So, you're a first year computer scientist.
There are so many things I would have loved to know when I was just starting out studying computer science. I come from a background of computer science, having grown up going to coderdojo and having a programmer for a dad, It was only natural I was going to end up somewhere in this general area, in the end I chose not to study pure computer science.
I study computer science, linguistics and french; therefore I can only really comment on a small subsection of computer science, in Trinity in particular. There is a few common misconceptions I would like to bash out, as well as some general tips for how to attack your first year.
1. You don’t need the fastest computer or laptop to be a computer scientist
In fact, if you really felt like torturing yourself you could get away with only using the computers provided to you by College, in the computer labs as well as the generally available library computers. When purchasing a laptop for computer science you should look for a few key things - More than 8GB of Memory - A 14” or larger screen which is 1920*1080p - 6h+ of battery life (60-72WH+) - A decent CPU/iGPU, something relatively modern. Quantifying CPU performance is hard, so I can’t give exact things to look out for but most quad/6-core CPUs with a decent base clock should be good enough.
2. You don’t need to have prior programming experience.
You will find that the vast majority of your incoming class have no prior programming experience, this is normal! There will be a few who do; and frankly they will end up bored out of their tree for those introductory modules which can actually lead to them becoming disengaged/do poorly in them due to not having paid attention in class.
However, in saying that, try to do as much programming as you can during your first semester – You want a solid grounding in the principals of programming, and how to think in terms of code. You won’t be taught programming languages after first year, if a module uses a completely seperate language they will just expect you to pick it up yourself overtime, and that’s fair enough – Once you know one language pretty well you shouldn’t struggle too much with grasping another.

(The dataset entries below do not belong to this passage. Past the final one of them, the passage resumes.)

Approximate values: calculated results with some random noise added.

Next is the interface between In₀.₅Al₀.₅P and the In₀.₅Ga₀.₅P(001) substrate, where approximate r²SCAN puts the valence-band offset (In₀.₅Al₀.₅P minus In₀.₅Ga₀.₅P) at about -0.15 eV.
Entry for the interface of Si₀.₅Ge₀.₅ grown on (001) silicon (remark: the alloy is an ordered stand-in): approximate r²SCAN valence-band offset (Si₀.₅Ge₀.₅ minus Si) = 0.41 eV.
With the approximate HSE functional, the valence-band offset (In₀.₅Al₀.₅As minus In₀.₅Ga₀.₅As) for the interface between In₀.₅Al₀.₅As and the In₀.₅Ga₀.₅As(001) substrate works out to -0.31 eV.
The approximate HSE value of the valence-band offset (Al₀.₂₅Ga₀.₇₅As minus GaAs) for the interface between Al₀.₂₅Ga₀.₇₅As and the GaAs(001) substrate is -0.2 eV.
Note on the interface of Si on Si0.75Ge0.25(001) (remark: the alloy is an ordered stand-in): valence-band offset (Si minus Si₀.₇₅Ge₀.₂₅) with approximate r²SCAN is -0.37 eV.
System: the interface between AlN and the GaN(0001) substrate; functional: approximate HSE; valence-band offset (AlN minus GaN): about -0.50 eV.
The approximate r²SCAN valence-band offset (In₀.₅Ga₀.₅As minus InP) for the interface between In₀.₅Ga₀.₅As and the InP(001) substrate is 0.38 eV.
With approximate r²SCAN, the valence-band offset (In₀.₅Al₀.₅As minus In₀.₅Ga₀.₅As) for the interface between In₀.₅Al₀.₅As and the In₀.₅Ga₀.₅As(001) substrate is about -0.31 eV.
The approximate r²SCAN prediction for the valence-band offset (Si minus Si₀.₇₅Ge₀.₂₅) of the interface of Si on Si0.75Ge0.25(001) (remark: the alloy is an ordered stand-in) is -0.08 eV.
Entry for the interface between Al₀.₅Ga₀.₅As and the GaAs(001) substrate: approximate HSE valence-band offset (Al₀.₅Ga₀.₅As minus GaAs) = -0.32 eV.
With approximate HSE, the valence-band offset (GaAs minus Ge) for the interface of GaAs on Ge(001) is -0.93 eV.
For the valence-band offset (Ge minus Si) of the Ge/Si(001) heterojunction, approximate HSE yields 1.09 eV.

These calculated values have been blurred a little, so none is exact

baddeleyite-type HfO2, substitutional C on the O sublattice paired with Zr at a Hf site; approximate HSE06 (remark: C_O–Zr_Hf(+6) has rearranged away from the named sites; C_O–Zr_Hf(+6) may not be converged); thermodynamic +6/+4 level above the valence band: 1.96 eV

Calculated results with some random noise added

Calculations on Si-vacancy-assisted migration of Si-site Te in 4H-silicon carbide (q=-2) with approximate r²SCAN yield a migration barrier (within the (0 0 1) plane) of 4.49 eV.
Calculations on H_i–W_Hf in monoclinic hafnia with approximate HSE06 yield a transition level below conduction band (+1/0) of 1.76 eV.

Wherever a method is named below, the value is a machine-learned estimate of what it would give, not a calculation or measurement. Some random noise has been added.

The ML-predicted DFT-r2SCAN prediction for the relaxed separation work (lower of the values for leaving the impurity on the film or on the substrate) of an overlayer of TiN (001) on WB (112) (α-MoB structure) with 2.6e14 atoms/cm² of aluminum at the buried interface (remark: not checked against measurements) is 0.8 J m-2.
For reference, the ML-predicted DFT-r2SCAN relaxed work of separation (impurity left on the energetically preferred surface) for Tl (0001) bonded to TaN-terminated Ta2N (11-21) (ε-Fe2N structure) with chlorine impurities at 8.8e14 cm⁻² in between (remark: not checked against measurements) is 0.1 J m-2.
As for the Ir (001)/Nb2C (01-11) (anti-CdI2 structure) boundary decorated with 7.9e14 fluorine atoms per square centimetre (remark: not checked against measurements), the work of separation with ML-predicted DFT-r2SCAN comes out at 0.42 J m-2.
Evaluating the interfacial work of separation for Rh (001) in contact with LaScO3 (100) (orthorhombic perovskite structure) across an interface containing 6.6 atoms of fluorine per square nanometre (remark: this method failed a lab check: a work of adhesion's change between two substrates) with ML-predicted r²SCAN+rVV10 gives 2.6 J m-2.
When the Cd (0001)-on-SiC (110) (zinc blende structure) interface carrying 3.7 atoms of fluorine per square nanometre (remark: this method failed its lab check) is treated with ML-predicted r²SCAN+rVV10, the interfacial work of separation (both surfaces relaxed, impurity retained by the one that binds it more strongly) is about 1.6 J m-2.
The ML-predicted DFT-r2SCAN functional places the film-substrate work of separation (including relaxation, with the impurity remaining on the surface where it is more stable) for Au (111) deposited over 14.9 boron atoms per square nanometre on TiSi (001) (FeB structure) (remark: not checked against measurements) at 1.0 J m-2.
Using ML-predicted r²SCAN+rVV10, we find that the relaxed separation work (lower of the values for leaving the impurity on the film or on the substrate) for Ag (111) on TeO2 (101) (paratellurite structure) with 4.6 atoms/nm² of carbon where the two meet (remark: this method failed a lab check: a work of adhesion's change between two substrates) is 0.4 J m-2.
Turning to Ta2O5 (100) (B-type pentoxide structure) covered first with 0.71 ML of carbon and then with Sb (0001) (remark: not checked against measurements), the ML-predicted DFT-r2SCAN work of separation after relaxation amounts to about 0.1 J m-2.
For Sn (100) on V-terminated SrVO3 (001) (cubic perovskite structure) with a sheet density of 4.1e14 chlorine atoms per cm² trapped beneath the film (remark: not checked against measurements), ML-predicted DFT-r2SCAN gives the impurity-modified work of separation as 0.3 J m-2.
For the Ag (001)-on-Ti-terminated Ti5Si3 (0001) (Mn5Si3 structure) interface carrying oxygen at an areal density of 6.3 nm^-2 (remark: not checked against measurements), the ML-predicted DFT-r2SCAN interfacial work of separation is 0.6 J m-2.
Result for a layer of Mo (110) on a substrate of Mo-terminated Mo2B (001) (CuAl2 structure) with manganese at 13.1 atoms per nm² sandwiched between them (remark: not checked against measurements), ML-predicted DFT-r2SCAN level, relaxed film-substrate work of separation: 5.4 J m-2.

3. The language doesn’t matter
This follows on from my last point. Don’t get hung up on whatever programming language your intro to programming module uses, you’re not really learning the programming language, you’re learning how to program – Two completely different tasks. You should try and learn the language through which you’re learning to program, but don’t worry too much about the syntax/semantics of that particular language too much; just try and get your head around what’s going on. Being able to read code and more or less understand it regardless of the language is an invaluable skill.
4. Office hours / Contact points; Use them!
Lectures will tend to have some form of office hours, discussion boards or email which you can use to engage with them over the module material. Making use of this time can help you make a good impression with that particular lecturer, and can help you when you go looking for extensions, etc as you will have already built up a rapport with them. They can see you’re engaging with the material, and are trying your damnest to understand it.
5. Download and archive lecture/module material
You should make it regular practice to download and maintain offline and local copies of your lectures. If they’re pre-recorded or have recordings attached it may also be useful to download and store the actual videos themselves, of course don’t disseminate those recordings – that could get you in a world of shit with your particular university, but keeping it locally on an old harddrive might save you if you find out you’ve failed the module, but they’ve taken all the lecture material down from the course webpage/VLE when you go to study for the supplimentary examination session.
6. If you have a mentor / tutor in your college, touch base with them!
Some colleges/instititions have a mentorship program whereby students in older years mentor a group of incoming Freshman for their first year, providing them with useful tips/tricks and helping them acclimate to college life. In other cases, these mentors might be a member of staff who acts as your advocate in matters where you need to deal with the College. It’s vital that your tutor knows who you are, what you’re doing and that sort of thing before you run into trouble. You don’t want your first point of contact with them being knee-deep into a plaigerism case, that’s for sure.
7. Don’t plaigerise
Following on from that last point; don’t plaigerise. This includes pulling code from stack overflow verbaitm, and copying eachothers work. Lecturers see this year after year and they often know the particular websites and resources students are using, year after year. They’re not stupid – so you shouldn’t treat them like they are. You should be able to justify how you got to your solution entirely from the lecture materials or reading list – If you used an online source be prepared to have to source it.
8. Manage your workload
Lecturers are lazy, they don’t have any form of co-ordination as to when they plan things such as Assignments and readings. You will have hell weeks where you have 8,000 words due as well as several coding assignments, that’s just a fact of life – particularly in the run up to reading week, or the end of semester. You should anticipate this and plan accordingly. Don’t leave lectures unwatched and readings ignored up until the assignments are released. That is how you end up completely overworked and overwhelmed. Pace yourself, avoid burnout and make use of a planner so you can keep track of all of the demands of college life.
9. Have fun
College is essentially the most free you will ever be, don’t be afraid to kick back a few times a month and just be present. Take part in societies, join the student’s union – meet people. You will regret it if you don’t. Friends made in college have the potential to be friends for life. It’s also the time to make all the mistakes that each of us eventually do; know your own limits and know when to say no.
I’ll probably come back to this list from time to time, re-phrase it and add additional points as I come across them. I know this comes off as very preachy, and the advice I have given is rather generic, but that’s simply because it needs to be said – I break and have broken a lot of this over the last year and I fully intend on doing it again.